On this desert tract where men are blown to and fro by the fiery breath of recurrent drought, they should be left to sink in the sand or swim in the aether,—to develop body and soul of a tenacious fibre, or else to be eliminated by the adverse conditions under which they exist. Subject to tuition, kept erect by outside support, they must presently stagnate and ultimately perish. From my point of view their preservation was not nearly so important as that of the herd of oryx I was endeavouring to protect from its legioned enemies in central Bushmanland.

But the case of the Pella tribe was hopeless. Could these people have gone to war, had the desert they inhabited been ten times as wide and had its bounds contained tribes that raided one another, and thus made valour-cum-skill-in-arms the alternative to extinction, they might have developed positive virtues and vices. They might even have lifted their eyes to the stars and uttered songs of love and death.

The blistering sun of noon was almost over our heads when we started on our pilgrimage to the river. A crooked pathway choked with sand, into which one’s feet sank deep at every step, led down the wedge-formed cleft between the towering mountains. We found the course fatiguing in the descent; what would it be when we came to retrace our steps? As we proceeded the gorge bent to the right and the glowing cliffs closed in.

At length the stupendous mountain range on the other side of the river again sprang into view. Soon we caught a glimpse of the rich-green forest strip which fringed, on either side, the wide course of the stream. There at least we would find shade. The heat had become frightful; it was as though one breathed flame.

We reached the river bank. The great torrent of a few weeks back had shrunk to a network of rivulets which swirled and eddied among the rocks and islanded sand-banks with a soothing murmur. The trees just there had been much thinned out; in places the undergrowth had completely disappeared,—eaten away by the stock which was sent thither in seasons of exceptional drought. A recent freshet had carpeted the shaded ground with soft, white sand. A dip in the tepid water refreshed one; the gentle, lapping wavelets whispered of coolness to come. But the river, so gentle that day, could at times arise like a wrathful Titan. In a high cliff-crevice hung a large tree-trunk flung up and wedged there during some recent flood.
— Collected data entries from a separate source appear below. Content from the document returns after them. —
First-principles data

Sc4CSe2S [Cmmm, No. 65] by SG4 -> average DOS within approximately ±0.4 eV of the Fermi level 0.345 states/eV per atom, E_mix (ref. Sc4CSe3 and Sc4CS3, both Cmmm) 63.62 meV per atom
AgCuZnSnTe4 [I-4, No. 82] by HSE06 -> calculated E_gap (HOMO-LUMO) 0.520 eV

First-principles data

Crystal, Space group, System, Functional, Remark, Calculated band gap [eV], expt.
AsSe₃Ti₃ (112̄0), P6₃/m, slab thickness = 9.8 Å, HSE06 hybrid DFT, -, 0.00, -
Cs₂PdH₂ (cesium palladium hydride), Pnnm, "(001) surface plane, slab thickness = 8.1 Å", r2SCAN meta-GGA, -, 1.84, -
intermetallic Zr₂TiGa₂ (100), P4/mbm, slab thickness = 3.5 Å, HSE06 hybrid DFT, -, 0.00, -
As₄SSc₆Se, C2, -, DFT (PBEsol), -, 0.00, -
K₆O₂Se (112̄0), P3̄1m, slab thickness = 10.3 Å, HISS+SOC, -, 2.08, -
purple gold (AuAl₂), -, "(311)-cut slab, approximately 13 Å thick", HSE06 hybrid DFT, -, 0.00, -
intermetallic RuCo₂Ni₂ (100), C2/m, slab thickness = 7.2 Å, HSE06 hybrid DFT, -, 0.00, -
Cd₂S₄SeZn₃ (100), Imm2, slab thickness = 3.9 Å, HISS, -, 3.73, -
MgYPt₂Si₂ (magnesium yttrium platinum silicide), P3̄m1, "(112̄0) surface plane, slab thickness = 10.5 Å", HSE06 hybrid DFT, -, 0.00, -
Cd4ZnS4Te, R3m, "(11-20) surface, 8.3 Å film", DFT (PBEsol), -, 1.46, -
intermetallic CrCu₈ (001), I4/mmm, slab thickness = 5.4 Å, HSEsol, -, 0.00, -
Nb₂N₃ (niobium nitride), Pnma, -, HISS, -, 0.00, -
Mg5Rh6Bi, -, "(010) film, about 13 Å thick ({110} on the underlying cubic axes), with Cd for the outermost Mg", HSEsol, -, 0.00, -
AsKO₆Se (112̄0), P312, slab thickness = 7.3 Å, HSE12s, -, 4.58, -
intermetallic BaNiGa₂, R3̄m, -, HSE06 hybrid DFT, -, 0.00, -
intermetallic ScPdAu₄ (010), C2/m, slab thickness = 4.3 Å, HSE12s, -, 0.00, -
WMo2O6, P42/mnm, "(100) surface, 7.4 Å film", HSE03, -, 0.00, -
Cu₂GeS₂Se₂Zn (010), Pmn2₁, slab thickness = 13.2 Å, HSE06 hybrid DFT, -, 1.78, "Cu2GeS2Se2Zn (alloy, I-4): band gap 1.69 eV (film, external quantum efficiency edge)"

Who could paint the terrific desolation of that home of chaos,—the towering peaks, the jutting ledges, the Cyclopean, bulging protuberances? That amphitheatre was surely the haunt of some ferocious, inimical Nature-spirit—brother to Death and a hater of Life. Yet life flourished even here, for the river, like a mother holding her children with tender clasp, led westward her progeny of trees over strait and perilous pathways. But the feet of the brood dared not stray from the hem of her garment.

The sun sank; as the glare was withdrawn each salient detail of the Titanic arena grew clearer and more definite against the background of darkening blue. Then shadow gathered all into her fold, and it was upon a pit whose black sides threatened to fall in and crush us, that the stars of the zenith looked down.